I am the author of Centrifugo server (https://github.com/centrifugal/centrifugo) - where the main protocol is WebSocket. Agree with many points in post – and if there is a chance to build sth without replacing stateless HTTP to persistent WebSocket (or EventSource, HTTP-streaming, raw TCP etc) – then definitely better to go without persistent connections.

But there are many tasks where WebSockets simply shine – by providing a better UX, providing a more interactive content, instant information/feedback. This is important to keep - even if underlying stack is complicated enough. Not every system need to scale to many machines (ex. multiplayer games with limited number of players), corporate apps not really struggle from massive reconnect scenarios (since number of concurrent users is pretty small), and so on. So WebSockets are definitely fine for certain scenarios IMO.

I described some problems with WebSockets Centrifugo solves in this blog post - https://centrifugal.dev/blog/2020/11/12/scaling-websocket. I don't want to say there are no problems, I want to say that WebSockets are fine in general and we can do some things to deal with things mentioned in the OP's post.

1 comments

> Not every system need to scale to many machines (ex. multiplayer games with limited number of players)

the author writes a websocket board game server. Most, if not all, of these complaints read like the author isn't partitioning the connections by game.

The question is at what level do you partition the connection. I could setup a server and then vend an IP to the clients.

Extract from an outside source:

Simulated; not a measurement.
{"formula": "Na3Li3CoBr8", "space_group": "R-3m", "property": "orbital make-up of the electronic states", "method": {"name": "r²SCAN+U+rVV10 (U = 2.3 eV on Co), with Löwdin's projections of the states", "program": "our DFT code", "known_error": "In our tests on eleven compounds of Cr to Ni, VASP's U, which acts on other orbitals than our DFT code's, gave the d states 1 to 9 points more of the valence edge, in one made the lowest empty state another band's, and moved the d states' centre up by up to 0.4 eV and the anion's p down by up to 0.6 in the five where those were compared, while another choice of orbitals often changes a share by 10 to 60% of itself."}, "notes": ["Our DFT code projects the states on free atoms' orbitals, made orthogonal by Löwdin's method, and our own script averages over energy, so counts and shares are approximate.", "A shell's centre is the mean energy of the middle 80% of its filled states, over all its element's atoms, and its marks are the means around their 10% and 90% points. Its count includes its share of the bonds, so a formally empty shell has one too.", "Energies are from the valence-band top, and states are counted down to −12 eV, or −17 for Br 4p. A shell may have gaps between its marks, so its centre is a mean and needn't be a level. Weight in a distant band can pull a mark far out, and the centre too.", "The U lowers the filled states of the shell that it acts on and raises the empty ones, so these figures depend on its size.", "The shares of the highest filled and the lowest empty state are means over any states that are degenerate with them. Those within 0.3 eV can differ, since a flatter band nearby can outweigh that state.", "The rest of the states lies in shells that aren't named, such as most elements' outer s, or in no orbital, as between the atoms. Most metals' empty p shells aren't projected on, so their neighbours' counts and shares take in part of that weight.", "These states are calculated without spin–orbit coupling, which would split Br 4p.", "The remaining notes are on the crystal's structure and ground state.", "In our tests on five chlorides and bromides, the gap in r²SCAN with a U was up to 1.5 eV too narrow.", "r²SCAN+U+rVV10 can choose the wrong magnetic order, or give one to a crystal that really has none."], "caution": "The crystal's structure or ground state is in some doubt; see the notes after the results.", "values": {"filled_shells": {"Co 3d": {"electrons_per_atom": 7.3, "centre_eV": -3.21, "lower_mark_eV": -4.7, "upper_mark_eV": -0.8}, "Br 4p": {"electrons_per_atom": 5.7, "centre_eV": -1.5, "lower_mark_eV": -2.9, "upper_mark_eV": -0.5}}, "shares_within_0.3_eV_of_the_valence_band_top_percent": {"Br 4p": 89, "Co 3d": 10, "the rest": 1}, "shares_within_0.3_eV_of_the_conduction_band_bottom_percent": {"Co 3d": 95, "Br 4p": 3, "the rest": 2}, "shares_of_the_highest_filled_state_percent": {"Br 4p": 89, "Co 3d": 10}, "shares_of_the_lowest_empty_state_percent": {"Co 3d": 95, "Br 4p": 3, "the rest": 2}}, "structure": {"cell": {"a": 7.865, "c": 19.96}, "sites": [["Na", "9d", 0.5, 0, 0.5], ["Li", "9e", 0.5, 0, 0], ["Co", "3a", 0, 0, 0], ["Br", "6c", 0, 0, 0.2563], ["Br", "18h", 0.161, 0.839, 0.0735]], "relaxed_in": "r²SCAN+U+rVV10 (U = 2.3 eV on Co)", "starting_structure": "a calculated one from the Alexandria database"}, "ground_state": {"method": "r²SCAN+U+rVV10", "program": "our DFT code", "energy_above_hull_meV_per_atom": 14, "magnetic_order": "antiferromagnetic"}, "notes_on_the_results": {"notes": ["The remaining notes are on the crystal's structure and ground state.", "The spins lie 7.9 Å or more apart and hardly couple, so they would be paramagnetic at all but the lowest temperatures.", "The electrons with a U may settle in several states, and this is the lowest that a search found in this cell."]}, "run_times": {"this_property": ["Our DFT code, r²SCAN+U+rVV10 single point with density of states (30 atoms, 36 k-points, 245-point k-mesh for the density of states, spin-polarised): 44 s on 16 vCPUs (AMD EPYC)."]}}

The problem with that strategy is how do you do recovery? Particularly in an environment where you treat machines like cattle.

If you don't vend an IP, then you need to build a load balancer of sorts to sit between the client and the game instance server. Alas, how do you find that game instance server? If you have a direct mapping, sticky header, or consistent routing. As long as you care about that server's state, it is the same as vending an IP to the client except you can now absorb DOS attacks and offload a bit of compute (like auth) to the load balancer fleet.

The hard problem is how much do you care about that server's lifetime? Well, we shouldn't because individual servers are cattle, and we can solve some of the cattle problems by having a nice shutdown to migrate state and traffic away. This will help for operator induced events with kindness. Machine failures, kernel upgrades, and other such things that affect the host may have other opinions.